= Activity =
In the tribute to Whitey below, how old was Arlen when he worked a paper route on a bicycle?

= Document extract =
------------------------------------

Whitey painted this portrait with his love and deeds to children, his children certainly, but also other children as he enjoyed coaching little league football and supporting high school athletics, hardly ever missing a Plainsman football game.

His heart broke when his only son Rick, who he was always so proud of, passed away. Toni, you were “daddy’s girl.” and you will always cherish the special bond you shared and the many unforgettable memories from your childhood: all of those cross country vacations camping in the Redwood Forest and in our many of our great national parks.

And Whitey painted a portrait where the meek are always blessed as he adored his grandchildren and great-grandchildren, doing whatever he could do to make every day special, like he did every Christmas playing Santa and artistically wrapping the most beautiful gifts.

Blessed are those who hunger and thirst for righteousness for they will be filled.

Whitey painted a portrait of a world where the poor and the poor in spirit are helped, those who mourn are comforted and the meek are blessed, but he also painted a portrait of a world that encouraged personal responsibility.

Arlen’s incredible work ethic grew out of the depression era. He was only nine or ten years-old when he worked riding a bicycle on a paper route to help support his family.

Whitey painted a beautiful portrait of the blessings that come from thirsting to be trustworthy and by hungering to be dependable. And because of this portrait, his life was full. And the lives of those who knew him have been filled.

------------------------------------

= Available data =
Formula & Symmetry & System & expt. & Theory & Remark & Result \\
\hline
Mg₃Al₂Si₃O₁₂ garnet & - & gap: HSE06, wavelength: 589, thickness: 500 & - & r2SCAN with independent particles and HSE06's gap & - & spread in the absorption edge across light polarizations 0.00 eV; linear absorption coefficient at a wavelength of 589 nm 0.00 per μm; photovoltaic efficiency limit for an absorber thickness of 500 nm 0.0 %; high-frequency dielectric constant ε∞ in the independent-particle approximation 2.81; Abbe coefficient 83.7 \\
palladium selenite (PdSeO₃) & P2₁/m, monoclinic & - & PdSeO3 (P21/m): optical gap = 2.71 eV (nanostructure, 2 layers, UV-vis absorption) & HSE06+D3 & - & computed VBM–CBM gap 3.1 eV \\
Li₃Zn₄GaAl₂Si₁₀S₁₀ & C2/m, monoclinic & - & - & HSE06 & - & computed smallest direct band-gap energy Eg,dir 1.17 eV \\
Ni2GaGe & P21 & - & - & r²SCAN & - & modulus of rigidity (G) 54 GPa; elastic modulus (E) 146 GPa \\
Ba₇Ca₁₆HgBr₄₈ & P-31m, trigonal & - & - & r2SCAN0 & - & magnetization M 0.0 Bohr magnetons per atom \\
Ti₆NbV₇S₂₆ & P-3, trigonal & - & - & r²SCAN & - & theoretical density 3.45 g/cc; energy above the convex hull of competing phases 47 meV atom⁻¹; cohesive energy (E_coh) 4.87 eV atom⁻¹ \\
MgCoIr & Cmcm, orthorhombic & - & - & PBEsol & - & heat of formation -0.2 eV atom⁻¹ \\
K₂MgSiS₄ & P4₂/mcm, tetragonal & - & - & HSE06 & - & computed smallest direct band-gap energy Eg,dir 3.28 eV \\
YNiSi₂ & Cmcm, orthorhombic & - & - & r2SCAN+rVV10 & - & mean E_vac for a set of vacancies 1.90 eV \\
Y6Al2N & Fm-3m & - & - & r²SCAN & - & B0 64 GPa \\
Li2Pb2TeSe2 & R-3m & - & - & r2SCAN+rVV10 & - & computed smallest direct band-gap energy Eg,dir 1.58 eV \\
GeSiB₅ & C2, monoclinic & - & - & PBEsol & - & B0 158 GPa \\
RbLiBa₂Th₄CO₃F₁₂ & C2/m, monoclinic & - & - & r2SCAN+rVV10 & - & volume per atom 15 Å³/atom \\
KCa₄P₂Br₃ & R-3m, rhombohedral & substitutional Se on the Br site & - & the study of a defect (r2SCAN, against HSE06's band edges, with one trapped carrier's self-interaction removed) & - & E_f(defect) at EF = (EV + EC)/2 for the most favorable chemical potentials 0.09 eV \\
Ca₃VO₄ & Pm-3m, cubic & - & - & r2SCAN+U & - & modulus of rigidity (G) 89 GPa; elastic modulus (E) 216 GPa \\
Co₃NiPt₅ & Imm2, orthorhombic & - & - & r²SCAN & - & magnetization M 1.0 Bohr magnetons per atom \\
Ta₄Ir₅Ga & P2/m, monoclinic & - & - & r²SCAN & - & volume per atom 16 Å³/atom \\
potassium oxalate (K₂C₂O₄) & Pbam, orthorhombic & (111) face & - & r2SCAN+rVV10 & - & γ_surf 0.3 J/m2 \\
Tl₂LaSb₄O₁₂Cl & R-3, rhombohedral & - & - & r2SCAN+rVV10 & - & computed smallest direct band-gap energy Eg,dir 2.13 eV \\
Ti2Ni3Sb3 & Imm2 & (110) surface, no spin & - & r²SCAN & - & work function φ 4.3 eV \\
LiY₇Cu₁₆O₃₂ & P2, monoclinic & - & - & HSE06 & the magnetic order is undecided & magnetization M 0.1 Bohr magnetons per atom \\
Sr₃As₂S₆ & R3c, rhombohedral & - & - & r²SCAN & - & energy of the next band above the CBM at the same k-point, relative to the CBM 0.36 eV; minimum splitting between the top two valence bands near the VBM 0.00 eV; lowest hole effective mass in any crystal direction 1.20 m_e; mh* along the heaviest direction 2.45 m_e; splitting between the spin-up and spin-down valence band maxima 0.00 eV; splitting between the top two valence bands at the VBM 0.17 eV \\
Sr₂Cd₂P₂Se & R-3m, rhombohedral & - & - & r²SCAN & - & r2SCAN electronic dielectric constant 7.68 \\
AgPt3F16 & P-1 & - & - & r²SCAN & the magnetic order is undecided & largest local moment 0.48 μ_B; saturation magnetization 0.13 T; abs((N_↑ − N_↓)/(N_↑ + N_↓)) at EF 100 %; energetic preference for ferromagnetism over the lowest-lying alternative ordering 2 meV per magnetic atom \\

------------------------------------

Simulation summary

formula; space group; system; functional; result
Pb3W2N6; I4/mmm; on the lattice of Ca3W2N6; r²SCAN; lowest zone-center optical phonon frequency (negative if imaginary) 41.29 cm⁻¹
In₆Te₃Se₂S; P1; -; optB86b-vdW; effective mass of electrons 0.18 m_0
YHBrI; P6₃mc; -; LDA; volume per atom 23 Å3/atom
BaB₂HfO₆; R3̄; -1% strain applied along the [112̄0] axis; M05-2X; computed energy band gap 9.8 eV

------------------------------------

= Output for this task =
He was only nine or ten years old.